From the records below, copy the lines that include "gallium".

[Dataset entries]
▶
First-principles data

Compound, Symmetry, experiment, Theory, Average volume per atom [Å³ per atom]
TiHfGeSiO8, "Pm, no. 6", -, r²SCAN, 10
Pb3CdSe4, "Pm-3m, no. 221", -, PBE, 29
TaNb2CN2, "I4mm, no. 107", -, PBEsol, 11
Ti2ZnMgO6, "R3, no. 146", -, PBE, 11
Ni6Pt, "C2/m, no. 12", -, MACE-MPA-0 (machine-learned potential), 12
SnGe2N4, "P21/m, no. 11", -, PET-OMat-S+D3(BJ) (machine-learned potential), 14
Ga3Fe, "P42/mnm, no. 136", volume = 16.12 Å³/atom (diffraction), PBE, 16
ordered Ta0.5Nb0.5S2, "P2/m, no. 10", -, PBE+D3(BJ), 18
ordered Ba0.5Sr0.5O, "P4/mmm, no. 123", -, rigid-ion Morse (force field), 19
Zn2Mg2CdO5, "Cm, no. 8", -, SevenNet-0 (machine-learned potential), 13
orthorhombic FeSe2, -, volume = 16.61 Å³/atom (diffraction), LDA, 16
Zn2Mg2Cd4Se3Te5, "Pm, no. 6", -, PBEsol, 30
TiHfSnSr3O9, "Amm2, no. 38", -, MACE-MPA-0+D3(BJ) (machine-learned potential), 13
ZnHg4CdSe6, "Cm, no. 8", -, Stillinger-Weber (force field), 27
ThGeO4, "I41/amd, no. 141", volume = 14.24 Å³/atom (diffraction), MACE-MPA-0 (machine-learned potential), 15
fluorite-type MgF2, "Fm-3m, no. 225", MgF2 (P42/mnm): volume = 10.88 Å³/atom (diffraction), PET-OMAD-S (machine-learned potential), 10
AlLaO3, "C2/m, no. 12", AlLaO3 (Pm-3m): volume = 11.11 Å³/atom (diffraction), SevenNet-l3i5 (machine-learned potential), 14
ordered ZnS0.5Se0.5, "R3m, no. 160", -, PBEsol, 21
InYAl2N4, P3m1, -, PBE, 14
TaHfSi, "Ima2, no. 46", -, SevenNet-l3i5 (machine-learned potential), 17
GaSb, -, -, LDA, 28
ordered Si0.5Ge0.5, "P63mc, no. 186", -, GFN1-xTB (tight binding), 23
Bi2Sb2STeSe4, "Pm, no. 6", -, PBE+D3(BJ), 28
B2AsSb, "P3m1, no. 156", -, SevenNet-0+D3(BJ) (machine-learned potential), 16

ωB97X-D3(BJ) gives the gas-phase insertion reaction of SiF$_2$ with WF$_6$ giving W(SiF$_3$)F$_5$ a length of the first reactant's tungsten–fluorine bond undergoing reaction of 1.84 Å, a MBO of the reacting W–F bond in reactant 1 of 1.09 and a Hirshfeld partial charge on the W atom of the first reactant of 0.99 e.
PBEsol on rescaled r2SCAN geometries predicts that a free-standing 0.49 nm thick (110) film of zirconium(III) nitride (#225) (3 atomic layers) (remark: not checked against measurements) has a per-atom excess energy E$_{exc}$ vs. bulk (0 K) of 0.918 eV atom⁻¹ and an excess energy normalized by the nominal surface area at 0 K of 3.01 J/m2.
PBEsol predicts that perovskite SrTiO3 with 1 Sr for Ti and 1 O vacancy in 8 formula units (lowest arrangement found, stress-free, space group P1, pseudocubic axes a ≤ b ≤ c) (remark: not checked against measurements; omits the quantum motion that keeps real SrTiO3 non-polar; includes local shifts around the defects) has a mean Ti polar displacement along the a axis of 0.134 Å, a polar displacement parallel to b averaged over titanium sites of 0.096 Å and a site-averaged Ti polar displacement δ$_c$ of 0.102 Å.
PBEsol predicts that AlN (P63mc) (wurtzite structure, in biaxial tension in (0001), equal strains in the plane, free along its normal) (remark: not checked against measurements; the crystal gives way abruptly) has an ideal biaxial tensile strength σ$_{id}$ (first peak in true stress) of 21.3 GPa and an in-plane equibiaxial strain ΔL/L$_0$ at the stress peak of 7 %.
First-principles data

crystal; symmetry; case; method; remark; result
hexagonal Al3Sc2Zn(10-10) slab; P6_3/mmc; 9.2 Å thick; SG4; doubtful: it includes the strain energy of another functional's geometry; surface energy 1.56 J m⁻²
orthorhombic CoNi5Zn6(010) slab; Cmmm; 11.6 Å thick; PET-OMat-S (machine-learned potential); -; surface energy 1.52 J m⁻²
trigonal MoSeTe3Zr; P3m1; Te-site I (I_Te) (site 3 of 3), 1 in every 12 substituted; r²SCAN+SOC; -; N(E) within ~0.4 eV of EF 0.378 states/eV per atom
hexagonal Fe2Mo; P6_3/mmc; -; PBEsol; doubtful; "N(E) within ~0.4 eV of EF 1.215 states/eV per atom; spin polarization near EF 9.58 %; max. atomic spin moment ms 1.006 Bohr magnetons"
hexagonal PRbZn; P-6m2; -; PBEsol; -; electron effective mass m* 0.14 m_0
monoclinic Ag2HgS3SeSi; Cm; -; r2SCAN; -; "unit cell dimension a 8.053 Å; lattice constant b 7.897 Å; c-axis lattice parameter 7.033 Å"
monoclinic C2N2NiS2; C2/m; neutral N vacancy (V_N), relative to the pure elements, supercell of 42 atoms; vdW-DF; doubtful: it includes the strain energy of another functional's geometry; formation energy E_f 1.91 eV
TiZn3; -; thin film exposing the (0001) face, thickness ~8 Å, Pt replacing the outermost Zn atoms; PBEsol; -; "mean nearest-neighbour distance 2.624 Å; thickness t measured between outermost atomic centres 6.625 Å; nearest-neighbor distance between a substituted site and the rest of the film 2.576 Å"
Computed values

crystal, symmetry, functional, cell volume per atom [A^3/atom], lab value
monoclinic TlCo₂Br₆, C2/c, r2SCAN+U+rVV10, 30.6, -
rhombohedral Cs₃NaNp₃S₈, R-3m, r2SCAN+rVV10, 30.6, -
rhombohedral Tl₃InO₆, R-3, r2SCAN, 14.4, -
tetragonal Ti₃In, I4/mmm, r2SCAN, 18.2, -
triclinic AgPH₂Se₄, P1, r2SCAN, 23.6, -
CoNi2PtN, P4/mmm, r2SCAN, 10.8, -
cubic Y₄AlSe₃, Pm-3m, r2SCAN, 24.8, -
orthorhombic CoIn₂IO₈, Cmmm, r2SCAN, 11.9, -
tetragonal SrCuNb₂O₆F, I-4m2, r2SCAN, 13.2, -
orthorhombic Nb₂Al₃, Fdd2, r2SCAN, 16.3, -
triclinic LiW₆CCl₁₈, P1, r2SCAN+U, 24.7, -
Cs2LiMn(CN)6, Fm-3m, r2SCAN, 18.7, volume 18.96 Å³/atom (diffraction)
1. intermetallic Ba3Rh4Sn4 in I-42m, Ga_Sn, 1 in 12: DFT-r2SCAN density of states within about 0.4 eV of the Fermi energy 0.548 states/eV per atom
2. intermetallic Ti3Pt2Zn in Pmma, Hf_Ti (next to 4 Pt, 4 Ti and 4 Zn), 1 in 12: DFT-PBEsol density of states within about 0.4 eV of the Fermi energy 0.953 states/eV per atom
3. iron platinum nickel nitride (Fe2PtNiN) in P4/mmm, Co_Ni, 1 in 6: DFT-PBEsol density of states within about 0.4 eV of the Fermi energy 0.845 states/eV per atom, spin polarisation near the Fermi level -52.64 %, cell spin magnetic moment 37.27 Bohr magnetons, largest atomic spin magnetic moment 2.452 Bohr magnetons
4. Ir3Ni in Fmmm: DFT-PBEsol density of states within about 0.4 eV of the Fermi energy 1.192 states/eV per atom
5. calcium iridium oxide (Ca2IrO4) in Cmmm: DFT-HSE06 density of states within about 0.4 eV of the Fermi energy 0.279 states/eV per atom
6. Ni2CuAl3 in P21/m: DFT-HSE06 density of states within about 0.4 eV of the Fermi energy 0.219 states/eV per atom
7. intermetallic Ca5Mg4Y in P4/mmm, Ca_Mg⁰ (site 1 of 2), 40-atom cell: DFT-PBEsol density of states within about 0.4 eV of the Fermi energy 1.098 states/eV per atom
8. intermetallic YNiCuZn in R3m: DFT-HSE06 density of states within about 0.4 eV of the Fermi energy 0.446 states/eV per atom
1. CoCuRh₄O₈ (space group F4̄3m, no. 216): RPBE (remark: doubtful) average DOS within approximately ±0.4 eV of the Fermi level 0.403 states/eV per atom, spin polarization ratio near the Fermi energy -18.60 %
2. WTa₃STe₇ (space group Pm, no. 6): r2SCAN+rVV10 average DOS within approximately ±0.4 eV of the Fermi level 0.502 states/eV per atom
3. CrTiCN (space group Cm): revPBE average DOS within approximately ±0.4 eV of the Fermi level 0.328 states/eV per atom, maximum local spin moment 1.782 μB
4. Sn₇Si₅ (space group P3m1, no. 156): LDA average DOS within approximately ±0.4 eV of the Fermi level 0.198 states/eV per atom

Calculated properties

crystal & functional & near-Fermi-level density of states (DOS, window half-width ≈ 0.2 eV) [states/eV per atom] & average band velocity magnitude at EF [10⁵ m/s] \\
\hline
rock-salt TaC & TPSS & 0.309 & 9.714 \\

Compound, Symmetry, System, Functional, Computed band gap [eV]
Sc0.75In0.25TaO4, No. 13, random solid solution, HSE06 hybrid DFT, 5.65
Sr1.3Ca0.7CuO3, Immm, random alloy, HSE06 hybrid DFT, 3.17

Calculations on Cu2La2Br [P-6m2, No. 187] with DFT (r2SCAN) yield a density of 6.18 g/cm³, an energy above competing phases of -41 meV/atom, a cohesive energy of 4.18 eV/atom and a states at Fermi level of 0.62 per eV per atom.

Computed values

| Formula | Space group | Method | Surface energy σ [J/m^2] |
|---|---|---|---|
| Ta2NiRu(2 2 1) | No. 63 | DFT-r2SCAN | 2.41 |
| Rb3LaIrO6(11-20) | No. 167 | DFT-r2SCAN | 0.33 |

DFT results

crystal, symmetry, case, theory, remark, result
Mn3Si2Te6, P-31c, -, PBEsol+DMFT, not the ground state, maximum dynamically screened moment of a d shell in the paramagnetic state 4.801 μB; highest instantaneous on-site magnetic moment of the d electrons 4.822 μB
hexagonal SnFe3, -, -, PBEsol+DMFT, -, maximum dynamically screened moment of a d shell in the paramagnetic state 1.896 μB; highest instantaneous on-site magnetic moment of the d electrons 2.385 μB
ZnFePO5, P-1, "neutral O vacancy (site 2 of 5), 32-atom cell", PBEsol+DMFT, -, maximum dynamically screened moment of a d shell in the paramagnetic state 4.722 μB; highest instantaneous on-site magnetic moment of the d electrons 4.747 μB
rhombohedral Al2Fe5, #166, -, PBEsol+DMFT, -, maximum dynamically screened moment of a d shell in the paramagnetic state 2.204 μB; highest instantaneous on-site magnetic moment of the d electrons 2.536 μB
(1 0 1)-oriented tetragonal Rh2KP2 surface, #139, 3.7 Å film, PBEsol+DMFT, -, maximum dynamically screened moment of a d shell in the paramagnetic state 0.077 μB; highest instantaneous on-site magnetic moment of the d electrons 1.184 μB; quasiparticle mass enhancement 1/Z 1.067
Ir2Rh, Immm, "(001) surface, 4.0 Å film", PBEsol+DMFT, -, maximum dynamically screened moment of a d shell in the paramagnetic state 0.253 μB; highest instantaneous on-site magnetic moment of the d electrons 1.298 μB; quasiparticle mass enhancement 1/Z 1.142
tetragonal CrBr2 (chromium dibromide), #136, "(0 0 1)-oriented surface, 7.5 Å film", PBEsol+DMFT, -, maximum dynamically screened moment of a d shell in the paramagnetic state 3.997 μB; highest instantaneous on-site magnetic moment of the d electrons 4.057 μB
Ca2Co4Ge3P, P4mm, "neutral Co vacancy (next to 4 Ge), 40-atom cell", PBEsol+DMFT, -, maximum dynamically screened moment of a d shell in the paramagnetic state 0.286 μB; highest instantaneous on-site magnetic moment of the d electrons 1.395 μB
DFT results

## HfZrO4, sheet, +2% uniaxial strain in its plane, at right angles to a shortest lattice vector, other dimensions held
DFT (PBEsol) results
mean NN distance: 2.099 angstrom
geometric thickness (center to center of the outermost atoms): 1.891 angstrom
min. O–1NN distance: 2.093 angstrom
largest O–ligand distance in the first coordination shell: 2.134 angstrom

## Ag2MgSiS4 [P1]
optB88-vdW results
remark: doubtful: it includes the strain energy of another functional's geometry
enthalpy of formation: -0.8 eV/atom

## Ho3Co3As5 [C2/m]
DFT (PBE) results
enthalpy of formation: -0.7 eV/atom

## V2ScN2I [P-6m2]
DFT-LDA results
remark: doubtful: it includes the strain energy of another functional's geometry
enthalpy of formation: -1.1 eV/atom

## NiCoPd [P3m1]
DFT (PBE) results
net magnetic moment μ: 0.9 Bohr magnetons per atom

## Mo3S4Se2, freestanding sheet
DFT (PBEsol) results
mean NN distance: 2.417 angstrom
geometric thickness (center to center of the outermost atoms): 3.285 angstrom
a: 3.182 angstrom
length of lattice vector b: 16.52 angstrom
mean Mo-site bond distance (CN = 6): 2.433 angstrom

## PbTiO3 [Amm2]
DFT-LDA results
remark: doubtful: it includes the strain energy of another functional's geometry
enthalpy of formation: -2.6 eV/atom
lab value: PbTiO3 (distorted CaTiO3 type, P4mm): formation enthalpy -286.5 kcal/mol (298 K)

## Ni3Cd3Te4 [Pm], -2.4% biaxial strain in the (010) plane
DFT (PBE) results
density of electronic states g(E) within roughly 0.2 eV on either side of the Fermi level: 0.487 states/eV per atom

## intermetallic Y4AgHg2Cd [R-3m]
r2SCAN+SOC results
remark: doubtful: it includes the strain energy of another functional's geometry
enthalpy of formation: -0.5 eV/atom

## thallium gallium aluminum phosphide (TlGa2AlP4) [Pm]
PET-OMat-S (machine-learned potential) results
volume: 23 Å3/atom

## GeSi2 [P-3m1], -2.4% uniaxial strain along [1-100]
GFN1-xTB (tight binding) results
remark: without LO-TO splitting
highest-frequency Γ mode without LO–TO splitting: 451 1/cm

## intermetallic TiTaRu2 [Fm-3m], at 6 GPa
revPBE results
remark: doubtful
density of electronic states g(E) within roughly 0.2 eV on either side of the Fermi level: 0.851 states/eV per atom

## strontium calcium lead sulfide (SrCaPb2S6) [I-42m]
DFT-LDA results
remark: doubtful: it includes the strain energy of another functional's geometry
enthalpy of formation: -1.0 eV/atom

## SiGe [Pmma]
DFT (PBEsol) results
softest optical mode frequency at q = 0 (negative if unstable): 92.45 1/cm

## Mg2BVO6 [R3], -4.5% uniaxial strain along [11-20]
HSE06 hybrid DFT results
calculated minimum direct energy gap: 4.545 eV

## lutetium indium gallium oxide (LuInGa2O6) [R3], -1.6% biaxial strain in the (0001) plane
DFT (PBEsol) results
remark: doubtful
reciprocal of the direction-averaged inverse hole effective mass: 2.259 m₀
◀
SOLVED EXERCISE:
## thallium gallium aluminum phosphide (TlGa2AlP4) [Pm]
## lutetium indium gallium oxide (LuInGa2O6) [R3], -1.6% biaxial strain in the (0001) plane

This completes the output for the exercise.